Costs against expert witnesses in Private Law (Children) proceedings

The recent case of Re: ABCDEF (Fact Finding: Honour Based Violence) 2019 EWHC 406 dealt with the subsidiary issue of when a costs order can be made against an expert witness.

The relevant facts are these. An application for a Child Arrangements Order, by the father for the relevant child to ‘spend time ‘ with him was made after the mother had fled the family home, moving to live with a friend initially, and then to a refuge, after contacting the police making allegations of domestic abuse.

The proceedings were originally heard at the Family Court in Derby before it was transferred to the High Court. On the 8th of December 2017, the court gave permission for an expert on honour based violence, to be instructed. Her report was due to be filed on the 5th of February 2018, with a fact finding hearing listed on the 16th of April 2018. That date was vacated and relisted on the 23rd and 24th of July 2018, with the expert requesting an extension for her report to be filed by the 30th of March 2018. Following that there was a further extension for her report to be filed on the 21st of May 2018. The report was duly filed on that date `and responses to questions subsequently, were filed on the 2nd of July 2018.
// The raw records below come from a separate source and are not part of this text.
## aqueous conversion of [WOCl(OH)2(H2O)2] (distorted octahedral, doublet) to [WOCl(OH)2(H2O)] (square pyramidal, doublet), balanced with H2O(l)
PBE0-D3(BJ)/SMD//B3LYP-D4 with no outer waters results
remark: not checked against measurements
standard-state Gibbs free energy change (25 °C): 2.3 kJ/mol

## a-MoO3 surface (4.1 OH nm⁻²) representing the native oxide of molybdenum, reaction pyridine → C5H5N(H)* (in which the surface's O-H bond parts, with what it took from the surface in brackets), surface cell area 1.46 nm², p = 10 Pa
transition-state theory on rev-vdW-DF2//r2SCAN+rVV10 results
remark: this method missed its lab check on sticking probabilities; no saddle was found; one patch of a glass that a learned potential made
log10 of the site-normalised forward rate (s⁻¹) at 250 °C, reverse step neglected: 4.4

## mono-H-terminated Si(111), one H per top-layer Si, etch step (*Si)3SiH + H2O(g) → (*Si)3Si(OH) + H2(g) (H2O replacing H), cell area 1.15 nm²
ωB97M-V//r2SCAN+rVV10 results
remark: not checked against measurements
adsorption energy before reaction (negative if bound): -0.11 eV
ΔE_rxn (separated reactants → separated products): -0.54 eV
reaction energy from the separated reactants to the adsorbed products, before desorption: -0.58 eV
E_des(product): 0.05 eV

## the 180° domain wall on (010) in polar orthorhombic (Pca21) ZrO2, with the tetragonal pattern reversed and the polar layers shifted by half a cell
LDA on r2SCAN+rVV10 geometries results
remark: not checked against measurements
areal energy density of the domain wall: 233 mJ/m²
wall-migration barrier for the entire wall advancing one step, each O staying in its own cation tetrahedron: 369.4 mJ/m²

## Ga2S3 monolayer (α-In2Se3 prototype), at +1% biaxial strain, in a form with sixfold metals and the middle anion moved along a lattice vector, on the polar form's lattice
DFT-PBEsol results
remark: not checked against measurements
energy relative to the polar phase: 108.28 meV per 5-atom cell

## SiC (space group P63mc), P on C's site at the single Shockley stacking fault (3,1) on (0001), 4H, Zhdanov sequence towards the Si face, q = +1
r2SCAN (VASP) results
remark: not checked against measurements; uncertain by about 0.005 eV from the potential step across the fault
energy change on moving the guest from a bulk cubic site on its lower-energy side of the polar fault to the site nearest the fault plane (negative if bound): 0.097 eV
energy change on moving the guest from a bulk cubic site on its lower-energy side of the polar fault to the lowest-energy site near the fault (negative if bound): 0.011 eV

## an extra C atom in amorphous Ru50Ta50, in one cell, at the highest saddle of the easiest endless path, with nearby atoms Ru 2.01, Ta 2.09, Ta 2.10, Ta 2.12, Ru 2.31 Å away
DFT (r2SCAN) results
remark: a learned potential made the glass
Bader charge on C: -1.34 e
rough estimate of the partial volume of carbon: 7.8 Å³
maximum host-atom displacement d_max (found for tantalum): 0.35 Å

## InGaZnO4 (amorphous, 6.9 surface OH per nm²), Zn atom (in C2H5Zn; bonded to C, and to 2 O of the surface) of the adsorbed product of the step O-H* + ZnEt2 → O-ZnEt* + C2H6, areal coverage of 0.86 per square nanometer
HSE06 ΔSCF on r2SCAN+rVV10 geometries results
remark: its lab check passed, but had no case like this; one small patch, and a learned potential made the glass; the surface is metastable, as it has a lower form; its calibration, in a metal, may not carry over; the product may have lower forms
Zn 2p3/2 BE (vs. E_vac of the adsorbate-free surface, one-point calibration to experiment): 1026.95 eV

## gas-phase dissociative ionization e⁻ + B(CH2tBu)Cl2 → BCl2⁺ + CH2tBu + 2 e⁻
r2SCAN-D4//ωB97X-D3(BJ) results
remark: not checked against measurements
thermodynamic threshold energy at 0 K: 11.49 eV

## Ir(cyclo[C(CH2)CHCHCHCH])(chd)* dissociation on Ir(111) (forming Ir(chd)* + cyclo[C(CH2)CHCHCHCH]*), chd: 1,3-cyclohexadiene
harmonic transition-state theory on optB88-vdW//rev-vdW-DF2 results
remark: the same calculation in rev-vdW-DF2 missed its lab check on barriers
log10 of the rate constant of the forward reaction in s⁻¹ at 200 °C: 10.2
log10 of the rate constant of the forward reaction in s⁻¹ at 300 °C: 10.7
log10 of the rate constant of the forward reaction in s⁻¹ at 400 °C: 11.2
log10 of the site-normalized backward rate constant in s⁻¹ at unit coverages, 300 °C: 4.2

## interfacial P in the Cu(111)/Ta-TaN(0001) coincidence interface (Ta-terminated TaN, WC structure type), one solute per 0.66 nm² of interface, lattice-matched at 4:3 surface cells with a 30° twist, mismatch strain of -0.6% and -0.6% taken up by TaN
RPBE results
remark: not checked against measurements; an idealized interface, with no sites tried inside the TaN
E_seg at the most favorable segregation site, relative to a substitutional site in bulk Cu (negative if bound): -0.76 eV

## gaseous IrMe3, name: trimethyliridium
ωB97X-D3(BJ) results
zero point energy (ZPE): 2.942 eV

## an O vacancy in a stack of orthorhombic Hf0.5Zr0.5O2 between TiN(111) electrodes with 5.6 more O per nm², 8.9 Å from the electrode's outer plane at interface 1, in the orthorhombic Hf0.5Zr0.5O2, at a site bonded to 2 Hf + 2 Zr, 6.3×10¹³ per cm²
DFT (r2SCAN) results
remark: one site in one model; not checked against measurements
formation energy with EF at the electrode Fermi level, relative to O2 molecules: 6.36 eV
scavenging energy for moving this site's O to an interstitial site inside the electrode (negative = favourable): 7.49 eV
O scavenging energy with this site's O substituting at an already empty N site in the electrode (negative = energy gain): 1.43 eV
energy to move O from this site to the nearer interface (negative if favorable): 1.74 eV

## low-cristobalite SiO2(101) carrying 4.9 single (Q³) SiOH groups per 100 Å², reaction O-H* + SiH2I2 → O-SiHI2* + H2 (first ligand exchange), simulation cell of area 1.63 nm²
transition-state theory on rev-vdW-DF2//r2SCAN+rVV10 results
remark: r2SCAN+rVV10 missed its lab check on barriers
log10(k/s⁻¹) from the adsorbed state at 300 °C: 0.1
log10(k/s⁻¹) from the adsorbed state at 400 °C: 1.8

## bare Cu(111) surface, HfCl4 adsorbed on a full inhibitor layer of 1,2,4-triazole (bound by triazole → C2H2N3* + ½ H2; 5.4 per nm²), less one molecule per cell,, supercell area of 1.48 nm²
transition-state theory on rev-vdW-DF2//r2SCAN+rVV10 results
remark: not checked against measurements; the inhibitors move aside, over an unknown barrier; with estimated vibrations
Arrhenius Ea for molecular desorption at 250 °C: 1.39 eV
log10 of the rate coefficient for molecular desorption in s⁻¹ at 150 °C: 0.2
log10 of the rate coefficient for molecular desorption in s⁻¹ at 250 °C: 3.4
log10 of the rate coefficient for molecular desorption in s⁻¹ at 350 °C: 5.6

## isolated Ni atom on a suspended pristine 1T-ZrS2 monolayer, where the adatom comes to rest
r2SCAN+rVV10 results
remark: this method missed its lab check
out-of-plane distance from the centre plane of the sheet: 1.81 Å

## amorphous oxide with a metal composition of In:Ga:Zn = 2:1:1, O atom (bonded to 2 In and 1 Ga; 1.73 Å from the defect) at interstitial H (charge +1; as a hydroxyl; nearest metals Zn at 2.5 Å, In at 2.5 Å, In at 2.6 Å, Ga at 2.7 Å and In at 3.1 Å)
LAK on r2SCAN geometries results
remark: such values missed their lab check; a learned potential made the glass
¹⁷O quadrupolar coupling constant C_Q: 4.13 MHz

## hydroxylated β-Ga2O3(010) surface (5.8 terminal OH nm⁻², 5.8 bridging OH nm⁻²) after substitution of F for 0.7 OH nm⁻², reaction OH(surface) + 1/2 F2(g) → F(surface) + 1/2 O2(g) + 1/2 H2(g), cell area 1.37 nm²
RPBE//r2SCAN+rVV10 results
remark: not checked against measurements
ΔEr averaged over coverage from 0 to this value: -0.84 eV

## CF2 → CF + F (gas phase)
ωB97M-V//ωB97X-D3(BJ) results
remark: not checked against measurements
bond dissociation energy at 0 K: 5.37 eV

## aqueous cleavage of the Si-Si bond of Si(OSiH3)(SiH3)(OH)-SiH3 (a cluster model of silicon with oxygen) by HF2⁻, explicit solvation by 3 further H2O, 1 mol dm⁻³ etchant, by an associative mechanism
ωB97M-V/C-PCM//B3LYP-D4 results
remark: this method missed its lab check
ΔG of the reactant complex vs. separated reactants (25 °C): 26.5 kJ/mol
relative Gibbs free energy of TS1 (Si-F bond forming and 2 H transfers, 25 °C, separated reactants set to zero): 39.1 kJ/mol
Gibbs free energy of the first intermediate (adduct) relative to the separated reactants at 25 °C: 33.9 kJ/mol
Gibbs free energy of TS2 (Si–Si bond cleavage) relative to the separated reactants at 25 °C: 49.8 kJ/mol
ΔG of the second intermediate vs. separated reactants (bond broken, new group bound to the center, 25 °C): 39.0 kJ/mol
ΔG(TS3, H transfer) vs. separated reactants at 25 °C: 41.3 kJ/mol

## precursor complex for gas-phase formation of W(CH3O)(OH)Cl4 by addition of WOCl4 and CH3OH, 2S+1 = 1
ωB97X-D3(BJ) results
H–O separation for the bond that undergoes scission in the reaction: 0.97 Å
Mayer bond order (MBO) of the H–O bond cleaved during the reaction: 0.94
r(W–O) for the bond made in the reaction: 2.38 Å
Mayer bond order (MBO) of the W–O bond created during the reaction: 0.26
r(H–O) for the bond made in the reaction: 4.42 Å
Mayer bond order (MBO) of the H–O bond created during the reaction: 0.00

## bare TiN(100) surface, reaction [C6H13S]* + MoCl5 → Cl* + [C6H13S]MoCl4 at a full inhibitor layer of hexanethiol (bound by HexSH → C6H13S* + ½ H2; 5.6 per nm²), less one molecule per cell,, surface cell area 1.78 nm², p = 10 Pa
transition-state theory on rev-vdW-DF2//r2SCAN+rVV10 results
remark: not checked against measurements; from a constrained structure, not a true saddle; the adsorbed precursor is ionized, so this holds only at about one per cell; the products lie above the transition state; with estimated vibrations
log10(r_net / s⁻¹) per site at 250 °C, competing reactions neglected: -2.7
log10(r_net / s⁻¹) per site at 400 °C, competing reactions neglected: -2.5
log10(r_net / s⁻¹) per site at 550 °C, competing reactions neglected: -2.3

## NiSi2(112) surface, fluorite structure, unreconstructed, terrace ending in a whole Si-Ni-Si layer, vicinal to (111), lowest-energy edge termination in PBEsol at midway chemical potentials, whose least coordinated atom is Si with 5 neighbours, stoichiometric
LDA on rescaled PBEsol geometries results
remark: not checked against measurements
surface formation energy: 1.6 J/m²

## elementary step CH3C(O)NCH2* + O* → CH3C(O)NCH* + OH* on Ru(0001)
rev-vdW-DF2 results
length of the breaking C-H bond in the transition state: 1.51 Å
H–O distance in the transition state, forming bond: 1.27 Å
transition-state imaginary-mode wavenumber with immobile slab atoms, sign dropped: 1582 cm-1
net adsorbate charge at the transition state from Bader analysis: -1.33 e
zero-point energy correction to the forward activation energy: -0.17 eV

The expert then gave evidence on the 23rd of July 2018. Following that hearing, the proceedings were then case managed for a composite hearing dealing with both fact finding and welfare issues on the 4th of December 2018. Among the orders made, was a direction for the expert to file an addendum report by the 28th of September 2018.

On the 28th of August 2018, the court heard an application from the expert, for an extension of time for her to file the addendum report. That application was refused and the expert was ordered to file her report as ordered or attend before the court to explain herself on the 2nd of October 2018.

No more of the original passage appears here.